You move your thoughts a little.
However, the passivity, the “you do this, you do that” sentence structure, gives Kaplan a way to state facts and let readers come to their own conclusions. The poems in Layli Long Soldier’s Whereas adopt a similar tone, resulting in a sense of the collective “we” that would otherwise be obscured by the individual.
In their excellent translators’ note, Julie Carr and Jennifer Pap give context to the book and Kaplan herself, but also offer a glimpse into the process of bringing the text into English. Particularly, they illuminate their use of “you” in translating Kaplan’s third-person pronoun “on,” which they explain has more than one English equivalent. It can be, “‘one,’ a vernacular ‘we,’ or the generalized ‘you’ depending on context.” They go on to say:
We have translated “on” as “you,” which in English has the advantage of sometimes referring to the self, sometimes to a specific other, and sometimes to anybody. “You,” then, offers the floating subjectivities of this assemblage of persons made disconnected by the factory system.
The “you” in Excess—The Factory acts like the “you” in Claudia Rankine’s Citizen, implicating the reader and the speaker at once. But again, the underlying sense of the collective is layered in as well: we are all “inside, in the factory, the universe, the one that breathes for you.”

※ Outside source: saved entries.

Relaxed structures: P-31c Ti3O(10-11) on Pm-3m CsBr(110)

3 cells of Ti3O(10-11) on 6 of CsBr(110), with [1-10-1] along [2-21]; the film is strained by +0.1% and −3.8% in the plane and +1.8% along its normal. The learned potential PET-MAD placed the film on the substrate, for up to three pairs of terminations. DFT then relaxed up to 6 Å on each side of the interface, with the rest of the substrate held and the rest of the film rigid, and the same atoms of each slab alone.

The interface (36 Br, 36 Cs, 36 O and 108 Ti atoms), relaxed in r2SCAN+rVV10:
216
Lattice="4.2709 12.0799 0 -12.8127 0 0 0 0 43.2" pbc="T T F"
Cs -8.541 3.019 7.016
Cs -4.271 3.019 7.016
Cs 0 3.019 7.016
Br -6.407 6.035 7.003
Br -2.136 6.035 7.003
Br 2.135 6.035 7.003
Cs -8.541 9.059 7.016
Cs -4.271 9.059 7.016
Cs 0 9.059 7.016
Br -6.407 12.075 7.003
Br -2.136 12.075 7.003
Br 2.135 12.075 7.003
Cs -12.802 0.009 10.027
Cs -8.531 0.009 10.027
Cs -4.26 0.009 10.027
Br -10.686 3.018 10.021
Br -6.415 3.018 10.021
Br -2.144 3.018 10.021
Cs -8.531 6.049 10.027
Cs -4.26 6.049 10.027
Cs 0.011 6.049 10.027
Br -6.415 9.058 10.021
Br -2.144 9.058 10.021
Br 2.127 9.058 10.021
Br -10.677 0 13.056
Br -6.406 0 13.056
Br -2.135 0 13.056
Cs -8.542 3.02 13.056
Cs -4.271 3.02 13.056
Cs 0 3.02 13.056
Br -6.406 6.04 13.056
Br -2.135 6.04 13.056
Br 2.135 6.04 13.056
Cs -8.542 9.06 13.056
Cs -4.271 9.06 13.056
Cs 0 9.06 13.056
Cs -8.542 0 16.076
Cs -4.271 0 16.076
Cs 0 0 16.076
Br -10.677 3.02 16.076
Br -6.406 3.02 16.076
Br -2.135 3.02 16.076
Cs -8.542 6.04 16.076
Cs -4.271 6.04 16.076
Cs 0 6.04 16.076
Br -6.406 9.06 16.076
Br -2.135 9.06 16.076
Br 2.135 9.06 16.076
Br -10.668 0.067 19.018
Br -2.178 5.97 19.026
Br -10.567 6.117 19.011
Cs -8.463 9.117 19.021
Cs 0.006 2.961 19.085
Cs -8.496 3.113 19.081
Br -6.409 6.051 19.119
Br 2.09 12.002 19.069
Br -2.101 12.053 19.132
Cs -4.209 2.928 19.232
Cs -4.188 9.046 19.156
Cs -0.009 9.017 19.191
Cs 0.107 5.781 21.797
Cs -8.603 0.438 21.948
Cs 4.136 11.809 22.017
Cs -4.484 5.862 22.14
Br -6.114 9.413 22.11
Br -10.562 3.264 22.236
Cs -8.549 6.595 22.179
Br -1.788 2.796 22.317
Cs -0.05 11.94 22.43
Br -6.054 2.847 22.524
Br -1.91 8.334 22.489
Br 1.763 9.05 22.556
Ti 0.024 2.85 24.535
Ti -5.677 10.535 24.613
Ti -2.647 6.917 24.663
Ti -10.048 3.865 24.845
Ti -0.095 8.114 24.781
Ti -3.023 11.961 25.049
Ti -5.417 2.187 25.109
Ti 1.864 10.15 25.234
Ti -8.082 6.123 25.341
O -5.329 0.219 25.498
Ti -2.664 3.301 25.474
O -8.162 4.153 25.549
Ti -5.501 7.284 25.573
O 1.811 8.219 25.616
Ti -8.365 11.249 25.6
Ti -10.676 1.299 25.805
Ti -0.697 5.464 25.834
Ti -3.544 9.431 25.871
Ti 1.918 6.284 26.102
Ti -8.059 2.241 26.209
Ti -0.896 10.368 26.192
Ti -3.375 0.499 26.276
O -0.769 3.405 26.285
O -6.447 11.365 26.326
Ti -6.207 4.528 26.373
O -3.59 7.413 26.372
Ti -9.038 8.526 26.352
Ti -0.719 1.407 26.883
Ti -3.548 5.436 26.939
O -6.14 2.567 27.016
Ti -6.401 9.418 27.007
O 0.994 10.631 27.014
Ti 1.177 3.691 27.065
O -9.019 6.593 27.052
Ti -1.638 7.755 27.113
Ti -4.546 11.733 27.149
Ti -6.175 0.582 27.502
Ti -9.063 4.586 27.485
Ti 0.922 8.605 27.474
O -11.592 1.746 27.686
O -1.605 5.79 27.732
Ti -4.207 2.833 27.766
Ti -7.06 6.806 27.836
O -4.45 9.786 27.757
Ti 2.897 10.872 27.812
Ti -1.626 3.783 28.15
Ti -4.459 7.796 28.227
Ti -7.336 11.839 28.189
Ti -9.657 2.018 28.519
Ti 0.341 6.036 28.518
Ti -2.504 10.1 28.525
Ti 0.116 11.055 28.849
Ti -7.024 2.993 28.86
Ti -9.87 7.013 28.864
Ti -2.197 1.232 29.222
Ti -5.045 5.25 29.23
Ti -7.908 9.276 29.239
Ti 0.367 2.175 29.573
Ti -2.47 6.179 29.594
Ti -5.326 10.217 29.613
O -5.08 3.258 29.691
O -7.938 7.287 29.716
O 2.033 11.321 29.704
Ti -7.624 0.431 29.901
Ti -10.48 4.447 29.903
Ti -0.506 8.479 29.9
Ti -5.071 1.311 30.312
Ti -7.919 5.338 30.312
Ti 2.047 9.365 30.312
O -10.517 2.449 30.402
O -0.551 6.476 30.402
O -3.399 10.502 30.402
Ti -3.142 3.593 30.5
Ti -5.989 7.62 30.5
Ti 3.977 11.646 30.5
Ti -10.507 0.481 30.997
Ti -0.541 4.508 30.997
Ti -3.389 8.534 30.997
O -3.133 1.619 31.087
O -5.98 5.646 31.087
O -8.827 9.672 31.087
Ti -8.571 2.76 31.173
Ti 1.395 6.786 31.173
Ti -1.452 10.813 31.173
Ti -6.004 3.655 31.585
Ti -8.851 7.682 31.585
Ti 1.114 11.709 31.585
O -8.556 0.789 31.753
O 1.41 4.816 31.753
O -1.437 8.842 31.753
Ti -1.21 1.925 31.909
Ti -4.057 5.952 31.909
Ti -6.904 9.979 31.909
Ti -11.435 2.84 32.263
Ti -1.47 6.866 32.263
Ti -4.317 10.893 32.263
Ti -6.633 1.083 32.602
Ti -9.48 5.11 32.602
Ti 0.485 9.137 32.602
Ti -4.016 2.043 32.979
Ti -6.863 6.069 32.979
Ti 3.102 10.096 32.979
Ti -12.016 0.31 33.29
Ti -2.051 4.337 33.29
Ti -4.898 8.364 33.29
Ti -9.408 1.222 33.625
Ti 0.558 5.249 33.625
Ti -2.29 9.275 33.625
O -2.08 2.337 33.756
O -4.927 6.364 33.756
O -7.774 10.391 33.756
Ti -7.436 3.504 34.001
Ti 2.529 7.53 34.001
Ti -0.318 11.557 34.001
Ti -2.008 0.373 34.364
Ti -4.855 4.4 34.364
Ti -7.702 8.427 34.364
O -7.488 1.5 34.464
O -10.335 5.526 34.464
O -0.37 9.553 34.464
Ti -0.18 2.64 34.58
Ti -3.028 6.667 34.58
Ti -5.875 10.694 34.58
Ti -10.381 3.525 35.032
Ti -0.415 7.551 35.032
Ti -3.263 11.578 35.032
O -0.077 0.742 35.244
O -2.925 4.769 35.244
O -5.772 8.795 35.244
Ti -5.551 1.708 35.255
Ti -8.398 5.734 35.255
Ti 1.568 9.761 35.255
Ti -2.961 2.829 35.504
Ti -5.808 6.856 35.504
Ti -8.655 10.883 35.504
O -8.499 3.871 35.793
O 1.467 7.897 35.793
O -1.38 11.924 35.793
Ti -10.973 0.939 35.885
Ti -1.008 4.966 35.885
Ti -3.855 8.993 35.885
Ti -8.395 2.023 36.17
Ti 1.57 6.049 36.17
Ti -1.277 10.076 36.17

The strained slab of P-31c Ti3O(10-11) alone (36 O and 108 Ti atoms), relaxed in r2SCAN+rVV10:
144
Lattice="4.2709 12.0799 0 -12.8127 0 0 0 0 25.6" pbc="T T F"
Ti 0.097 2.674 7.017
Ti -2.75 6.701 7.017
Ti -5.598 10.727 7.017
Ti -10.077 3.917 7.32
Ti -0.112 7.943 7.32
Ti -2.959 11.97 7.32
Ti -5.263 2.136 7.649
Ti -8.11 6.163 7.649
Ti 1.855 10.19 7.649
O -5.305 0.174 7.943
Ti -2.649 3.254 7.943
O -8.152 4.2 7.943
Ti -5.496 7.281 7.942
O 1.813 8.227 7.943
Ti -8.343 11.307 7.942
Ti -10.657 1.361 8.212
Ti -0.692 5.387 8.212
Ti -3.539 9.414 8.212
Ti -8.016 2.266 8.565
Ti 1.95 6.293 8.565
Ti -0.898 10.319 8.565
Ti -3.351 0.492 8.745
O -0.737 3.37 8.721
Ti -6.198 4.519 8.744
O -3.584 7.396 8.721
Ti -9.045 8.546 8.744
O -6.431 11.423 8.721
Ti -0.689 1.398 9.345
Ti -3.537 5.425 9.345
Ti -6.384 9.451 9.345
O -6.125 2.57 9.429
O -8.972 6.597 9.43
O 0.994 10.624 9.43
Ti 1.197 3.696 9.501
Ti -1.65 7.723 9.502
Ti -4.497 11.749 9.501
Ti -6.175 0.566 9.89
Ti -9.022 4.593 9.89
Ti 0.944 8.62 9.89
O -11.554 1.744 10.121
O -1.589 5.77 10.121
O -4.436 9.797 10.121
Ti -4.195 2.811 10.202
Ti -7.042 6.837 10.202
Ti 2.924 10.864 10.202
Ti -1.608 3.778 10.584
Ti -4.455 7.805 10.584
Ti -7.302 11.831 10.584
Ti -9.617 2.028 10.912
Ti 0.349 6.055 10.912
Ti -2.499 10.081 10.912
Ti -6.998 2.994 11.255
Ti -9.845 7.021 11.255
Ti 0.12 11.048 11.255
Ti -2.185 1.224 11.627
Ti -5.032 5.251 11.627
Ti -7.879 9.277 11.628
Ti 0.391 2.163 11.988
Ti -2.457 6.189 11.988
Ti -5.304 10.216 11.988
O -5.066 3.261 12.101
O -7.914 7.288 12.101
O 2.052 11.314 12.101
Ti -7.61 0.425 12.296
Ti -10.458 4.452 12.296
Ti -0.492 8.479 12.296
Ti -5.053 1.312 12.708
Ti -7.9 5.338 12.708
Ti 2.065 9.365 12.708
O -10.499 2.449 12.797
O -0.533 6.476 12.797
O -3.38 10.502 12.797
Ti -3.123 3.593 12.895
Ti -5.971 7.62 12.895
Ti 3.995 11.647 12.895
Ti -10.489 0.481 13.393
Ti -0.523 4.508 13.393
Ti -3.37 8.535 13.393
O -3.114 1.62 13.483
O -5.962 5.646 13.483
O -8.809 9.673 13.483
Ti -8.552 2.76 13.568
Ti 1.413 6.787 13.568
Ti -1.434 10.813 13.568
Ti -5.986 3.656 13.98
Ti -8.833 7.682 13.98
Ti 1.132 11.709 13.98
O -8.537 0.789 14.148
O 1.428 4.816 14.148
O -1.419 8.843 14.148
Ti -1.191 1.926 14.305
Ti -4.039 5.952 14.305
Ti -6.886 9.979 14.305
Ti -11.417 2.84 14.659
Ti -1.451 6.867 14.659
Ti -4.299 10.893 14.659
Ti -6.614 1.084 14.998
Ti -9.462 5.11 14.998
Ti 0.504 9.137 14.998
Ti -3.997 2.043 15.374
Ti -6.845 6.07 15.374
Ti 3.121 10.096 15.374
Ti -11.998 0.311 15.685
Ti -2.032 4.337 15.685
Ti -4.88 8.364 15.685
Ti -9.389 1.222 16.02
Ti 0.576 5.249 16.02
Ti -2.271 9.276 16.02
O -2.062 2.338 16.152
O -4.909 6.364 16.152
O -7.756 10.391 16.152
Ti -7.418 3.504 16.396
Ti 2.548 7.531 16.396
Ti -0.3 11.557 16.396
Ti -1.99 0.374 16.759
Ti -4.837 4.4 16.759
Ti -7.684 8.427 16.759
O -7.47 1.5 16.86
O -10.317 5.527 16.86
O -0.351 9.553 16.86
Ti -0.162 2.641 16.975
Ti -3.009 6.667 16.975
Ti -5.857 10.694 16.975
Ti -10.363 3.525 17.427
Ti -0.397 7.552 17.427
Ti -3.244 11.578 17.427
O -0.059 0.742 17.639
O -2.906 4.769 17.639
O -5.754 8.796 17.639
Ti -5.532 1.708 17.651
Ti -8.38 5.734 17.651
Ti 1.586 9.761 17.651
Ti -2.943 2.83 17.899
Ti -5.79 6.856 17.899
Ti -8.637 10.883 17.899
O -8.48 3.871 18.188
O 1.485 7.897 18.188
O -1.362 11.924 18.188
Ti -10.955 0.94 18.28
Ti -0.99 4.966 18.28
Ti -3.837 8.993 18.28
Ti -8.377 2.023 18.565
Ti 1.589 6.05 18.565
Ti -1.258 10.076 18.565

Throughout, Kaplan is precise without ever being specific. “The Factory” makes cables or crackers or some ambiguous thing, but it is cluttered: “Piles of crates, boxes. This and that, rectangles.” Brands are mentioned, but in passing: Coke bottles in a list of trash; the Monoprix retail chain where “you” go, finding “objects spread out in their boxes, detached.” The sense that The Factory keeps people isolated from one another (and themselves) is ever present in these details. Isolation becomes so menacing and oppressive that late in the book, “you look at the easy life of objects.” Being inanimate is preferable to being an exploited laborer.

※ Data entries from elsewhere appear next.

Relaxed structures: I4/mmm Pt2Si(112) on Pm-3m BaSnO3(100)

3 cells of Pt2Si(112) on 4 of BaSnO3(100), with [11-1] along [010]; the film is strained by +1.1% and −1.3% in the plane and +0.1% along its normal. The learned potential PET-MAD placed the film on the substrate, for up to three pairs of terminations. DFT then relaxed up to 6 Å on each side of the interface, with the rest of the substrate held and the rest of the film rigid, and the same atoms of each slab alone.

The interface (20 Ba, 60 O, 36 Pt, 18 Si and 20 Sn atoms), relaxed in r2SCAN+rVV10:
154
Lattice="4.1233 0 0 0 16.4931 0 0 0 44.8" pbc="T T F"
O 2.059 2.06 6.859
O 2.059 6.183 6.859
O 2.059 10.307 6.859
O 2.059 14.43 6.859
Ba 0.001 -0.001 6.983
Ba 0.001 4.122 6.983
Ba 0.001 8.245 6.983
Ba 0.001 12.369 6.983
O 0 2.06 8.919
Sn 2.061 2.059 8.898
O 2.062 4.122 8.919
O 0 6.183 8.919
Sn 2.061 6.183 8.898
O 2.062 8.245 8.919
O 0 10.306 8.919
Sn 2.061 10.306 8.898
O 2.062 12.368 8.919
O 0 14.43 8.919
Sn 2.061 14.429 8.898
O 2.062 16.491 8.919
O 2.061 2.062 10.968
Ba 4.121 4.12 10.997
O 2.061 6.185 10.968
Ba 4.121 8.244 10.997
O 2.061 10.309 10.968
Ba 4.121 12.367 10.997
O 2.061 14.432 10.968
Ba 4.121 16.49 10.997
O 2.062 0 13.032
O 0 2.062 13.032
Sn 2.062 2.062 13.032
O 2.062 4.123 13.032
O 0 6.185 13.032
Sn 2.062 6.185 13.032
O 2.062 8.246 13.032
O 0 10.308 13.032
Sn 2.062 10.308 13.032
O 2.062 12.37 13.032
O 0 14.431 13.032
Sn 2.062 14.431 13.032
Ba 0 0 15.093
O 2.062 2.062 15.093
Ba 0 4.123 15.093
O 2.062 6.185 15.093
Ba 0 8.246 15.093
O 2.062 10.308 15.093
Ba 0 12.37 15.093
O 2.062 14.431 15.093
O 2.062 0 17.155
O 0 2.062 17.155
Sn 2.062 2.062 17.155
O 2.062 4.123 17.155
O 0 6.185 17.155
Sn 2.062 6.185 17.155
O 2.062 8.246 17.155
O 0 10.308 17.155
Sn 2.062 10.308 17.155
O 2.062 12.37 17.155
O 0 14.431 17.155
Sn 2.062 14.431 17.155
Ba 0 0 19.216
O 2.062 2.062 19.216
Ba 0 4.123 19.216
O 2.062 6.185 19.216
Ba 0 8.246 19.216
O 2.062 10.308 19.216
Ba 0 12.37 19.216
O 2.062 14.431 19.216
O 2.062 4.104 21.221
O 0.001 6.155 21.241
O 0.001 10.338 21.241
O 2.062 12.389 21.221
O 2.062 0 21.321
O 0.001 2.009 21.323
Sn 2.062 2.085 21.283
Sn 2.062 6.18 21.27
O 2.062 8.246 21.262
Sn 2.062 10.313 21.27
Sn 2.062 14.408 21.283
O 0.001 14.484 21.323
Ba 0.002 0 23.215
O 2.063 6.031 23.301
Ba 0.002 8.247 23.304
O 2.063 10.461 23.301
O 2.063 2.17 23.401
Ba 0.001 4.203 23.394
Ba 0.001 12.29 23.394
O 2.062 14.323 23.4
O 2.064 0 24.976
O 2.064 8.246 24.973
O 0.002 6.184 25.188
O 0.002 10.31 25.188
Sn 2.064 1.984 25.429
Sn 2.063 6.249 25.38
Sn 2.063 10.244 25.38
Sn 2.064 14.509 25.429
O 2.062 4.115 25.523
O 2.062 12.378 25.522
O 0.002 2.3 25.807
O 0.002 14.191 25.807
Si 0.003 2.622 27.549
Si 0.003 13.868 27.548
Pt 2.066 4.181 27.786
Pt 2.068 12.309 27.786
Si 4.119 8.245 27.905
Pt 2.059 6.924 27.968
Pt 2.059 9.566 27.967
Pt 2.066 1.5 28.071
Pt 2.066 14.99 28.071
Pt 4.119 4.088 29.783
Si 2.058 5.403 29.812
Si 2.059 11.086 29.811
Pt 4.12 12.401 29.782
Pt 0.002 1.357 29.941
Pt 4.121 6.835 29.924
Pt 4.121 9.654 29.924
Pt 0.002 15.132 29.941
Si 2.064 16.491 29.949
Pt 2.064 1.39 31.918
Si 0.002 2.761 31.851
Pt 2.059 4.118 31.862
Pt 2.062 6.864 31.878
Si 0.002 8.244 31.873
Pt 2.063 9.625 31.878
Pt 2.06 12.371 31.862
Si 0.002 13.727 31.851
Pt 2.065 15.099 31.918
Pt 0.004 1.369 33.885
Pt 0.005 4.124 33.884
Si 2.065 5.496 33.889
Pt 0.004 6.866 33.885
Pt 0.005 9.622 33.884
Si 2.065 10.993 33.889
Pt 0.004 12.364 33.885
Pt 0.005 15.119 33.884
Si 2.065 16.491 33.889
Pt 2.122 1.381 35.879
Si 0.056 2.75 35.933
Pt 2.122 4.114 35.882
Pt 2.122 6.879 35.879
Si 0.056 8.248 35.933
Pt 2.122 9.611 35.882
Pt 2.122 12.377 35.879
Si 0.056 13.745 35.933
Pt 2.122 15.109 35.882
Pt 0.083 1.344 37.831
Pt 0.082 4.155 37.832
Pt 0.083 6.842 37.831
Pt 0.082 9.652 37.832
Pt 0.083 12.339 37.831
Pt 0.082 15.15 37.832
Si 2.142 0.003 37.948
Si 2.142 5.5 37.948
Si 2.142 10.998 37.948

The strained slab of I4/mmm Pt2Si(112) alone (36 Pt and 18 Si atoms), relaxed in r2SCAN+rVV10:
54
Lattice="4.1233 0 0 0 16.4931 0 0 0 24" pbc="T T F"
Si 0.067 2.744 6.941
Si 0.067 8.242 6.941
Si 0.067 13.74 6.941
Pt 2.13 1.416 7.073
Pt 2.13 4.072 7.074
Pt 2.13 6.914 7.073
Pt 2.13 9.57 7.074
Pt 2.13 12.411 7.073
Pt 2.13 15.067 7.073
Pt 0.08 1.359 9.011
Pt 0.08 4.13 9.011
Si 2.141 5.493 8.968
Pt 0.08 6.856 9.011
Pt 0.08 9.627 9.011
Si 2.141 10.991 8.968
Pt 0.08 12.354 9.011
Pt 0.08 15.125 9.011
Si 2.141 16.488 8.968
Pt 2.161 1.371 11.006
Si 0.099 2.743 10.982
Pt 2.161 4.116 11.005
Pt 2.161 6.868 11.006
Si 0.099 8.241 10.982
Pt 2.161 9.614 11.005
Pt 2.161 12.366 11.006
Si 0.099 13.738 10.982
Pt 2.161 15.111 11.005
Pt 0.12 1.365 13.008
Pt 0.121 4.12 13.007
Si 2.181 5.492 13.012
Pt 0.12 6.862 13.008
Pt 0.121 9.618 13.007
Si 2.181 10.99 13.012
Pt 0.12 12.36 13.008
Pt 0.121 15.116 13.007
Si 2.181 16.487 13.012
Pt 2.238 1.378 15.002
Pt 2.238 4.11 15.005
Pt 2.238 6.875 15.002
Pt 2.238 9.607 15.005
Pt 2.238 12.373 15.002
Pt 2.238 15.105 15.005
Si 0.172 2.746 15.056
Si 0.172 8.244 15.056
Si 0.172 13.741 15.056
Pt 0.199 1.34 16.953
Pt 0.198 4.151 16.955
Pt 0.199 6.838 16.953
Pt 0.198 9.649 16.955
Pt 0.199 12.335 16.953
Pt 0.198 15.146 16.955
Si 2.258 -0.001 17.07
Si 2.258 5.496 17.07
Si 2.258 10.994 17.07

The interface (20 Ba, 60 O, 36 Pt, 18 Si and 20 Sn atoms), relaxed in r2SCAN+rVV10:
154
Lattice="4.1233 0 0 0 16.4931 0 0 0 44.8" pbc="T T F"
O 4.122 2.059 6.634
O 2.064 4.122 6.634
O 4.122 6.182 6.634
O 2.064 8.245 6.634
O 4.122 10.305 6.634
O 2.064 12.368 6.634
O 4.122 14.429 6.634
O 2.064 16.491 6.634
Sn 2.06 2.06 6.652
Sn 2.06 6.184 6.652
Sn 2.06 10.307 6.652
Sn 2.06 14.43 6.652
Ba 4.122 4.12 8.625
Ba 4.122 8.243 8.625
Ba 4.122 12.366 8.625
Ba 4.122 16.49 8.625
O 2.062 2.061 8.679
O 2.062 6.184 8.679
O 2.062 10.307 8.679
O 2.062 14.43 8.679
O 0.001 2.061 10.735
Sn 2.062 2.06 10.741
O 2.064 4.122 10.736
O 0.001 6.184 10.735
Sn 2.062 6.183 10.741
O 2.064 8.245 10.736
O 0.001 10.308 10.735
Sn 2.062 10.306 10.741
O 2.064 12.368 10.736
O 0.001 14.431 10.735
Sn 2.062 14.43 10.741
O 2.064 16.491 10.736
Ba 0 0 12.795
O 2.062 2.062 12.795
Ba 0 4.123 12.795
O 2.062 6.185 12.795
Ba 0 8.246 12.795
O 2.062 10.308 12.795
Ba 0 12.37 12.795
O 2.062 14.431 12.795
O 2.062 0 14.857
O 0 2.062 14.857
Sn 2.062 2.062 14.857
O 2.062 4.123 14.857
O 0 6.185 14.857
Sn 2.062 6.185 14.857
O 2.062 8.246 14.857
O 0 10.308 14.857
Sn 2.062 10.308 14.857
O 2.062 12.37 14.857
O 0 14.431 14.857
Sn 2.062 14.431 14.857
Ba 0 0 16.919
O 2.062 2.062 16.919
Ba 0 4.123 16.919
O 2.062 6.185 16.919
Ba 0 8.246 16.919
O 2.062 10.308 16.919
Ba 0 12.37 16.919
O 2.062 14.431 16.919
O 2.062 0 18.98
O 0 2.062 18.98
Sn 2.062 2.062 18.98
O 2.062 4.123 18.98
O 0 6.185 18.98
Sn 2.062 6.185 18.98
O 2.062 8.246 18.98
O 0 10.308 18.98
Sn 2.062 10.308 18.98
O 2.062 12.37 18.98
O 0 14.431 18.98
Sn 2.062 14.431 18.98
Ba 0.002 0 20.987
O 2.063 2.151 21.008
Ba 0.003 4.12 21.03
Ba 0.004 8.247 21.042
Ba 0.003 12.373 21.03
O 2.063 14.342 21.008
O 2.067 6.262 21.099
O 2.067 10.232 21.099
O 2.065 0 22.901
Sn 2.065 2.048 23.041
O 0.004 2.076 22.979
O 0.004 14.418 22.978
Sn 2.065 14.445 23.041
O 2.076 4.163 23.146
O 2.076 12.33 23.146
Sn 2.073 6.168 23.176
Sn 2.073 10.326 23.176
O 0.011 6.212 23.277
O 0.011 10.282 23.277
O 2.077 8.247 23.364
Ba 4.097 0 24.979
O 2.066 1.995 25.031
O 2.066 14.499 25.031
Ba 0.026 3.8 25.174
Ba 0.023 8.247 25.202
Ba 0.025 12.694 25.174
O 2.068 6.088 25.477
O 2.068 10.407 25.477
Si 2.119 5.997 27.171
Si 2.119 10.497 27.171
Si 1.653 0 28.116
Pt 0.066 6.809 28.114
Pt 0.066 9.685 28.114
Pt 3.714 1.334 28.173
Pt 3.596 4.3 28.213
Pt 3.596 12.194 28.213
Pt 3.714 15.159 28.173
Si 4.087 8.247 30.05
Pt 1.676 1.407 30.109
Si 3.722 2.79 30.052
Pt 1.642 4.145 30.06
Pt 2.018 6.868 30.055
Pt 2.018 9.625 30.055
Pt 1.642 12.348 30.06
Si 3.722 13.703 30.052
Pt 1.676 15.086 30.108
Si 1.833 5.51 32.024
Si 1.833 10.982 32.024
Si 1.745 0 32.06
Pt 3.806 1.376 32.075
Pt 3.842 4.134 32.073
Pt 3.941 6.872 32.071
Pt 3.941 9.621 32.071
Pt 3.842 12.359 32.073
Pt 3.806 15.117 32.075
Pt 1.825 1.377 34.07
Si 3.885 2.749 34.076
Pt 1.824 4.12 34.071
Pt 1.825 6.875 34.07
Si 3.885 8.247 34.076
Pt 1.824 9.617 34.071
Pt 1.825 12.373 34.07
Si 3.885 13.745 34.076
Pt 1.824 15.115 34.071
Si 1.876 0.003 36.119
Pt 3.942 1.367 36.068
Pt 3.942 4.133 36.066
Si 1.876 5.501 36.119
Pt 3.942 6.865 36.068
Pt 3.942 9.63 36.066
Si 1.876 10.999 36.119
Pt 3.942 12.362 36.068
Pt 3.942 15.128 36.066
Pt 1.902 1.408 38.018
Pt 1.903 4.095 38.017
Pt 1.902 6.906 38.018
Pt 1.903 9.593 38.017
Pt 1.902 12.403 38.018
Pt 1.903 15.09 38.017
Si 3.962 2.754 38.134
Si 3.962 8.251 38.134
Si 3.962 13.749 38.134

Kaplan’s circles loosely follow Dante’s: Limbo, Lust, Gluttony, Greed, Wrath, Heresy, Violence, Fraud, and Treachery. Kaplan’s circles, however, more easily shade into others. The line, “The hitting starts, there are reasons,” is in “Sixth Circle,” ostensibly Heresy, but could just as easily be Wrath or Violence. And perhaps that is part of Kaplan’s point, that The Factory is so dehumanizing that it can’t easily be relegated to a single circle of hell. Another way to read it is that The Factory is a hell itself and its makers belong in every level of Dante’s hell. These multiple layered possibilities, whether it’s the allegorical parallels to Dante or the “you” pronoun that expands and contracts, move Excess—The Factory from plain propaganda into poetry. Where propaganda seeks certainty, Kaplan reaches for ambiguity to embody the boring, painful detachment of The Factory, whatever that exploitative labor looks like.
About the Reviewer
Timothy Otte's poetry has appeared in Denver Quarterly, Sixth Finch, Bat City Review, Reservoir, SAND Journal, and elsewhere. Other reviews can be found in Orion, Plume, Poetry Project Newsletter, and Chicago Review of Books. Otte is from and lives in Minneapolis, but keeps a home on the Internet: www.timothyotte.com. Say his last name like body.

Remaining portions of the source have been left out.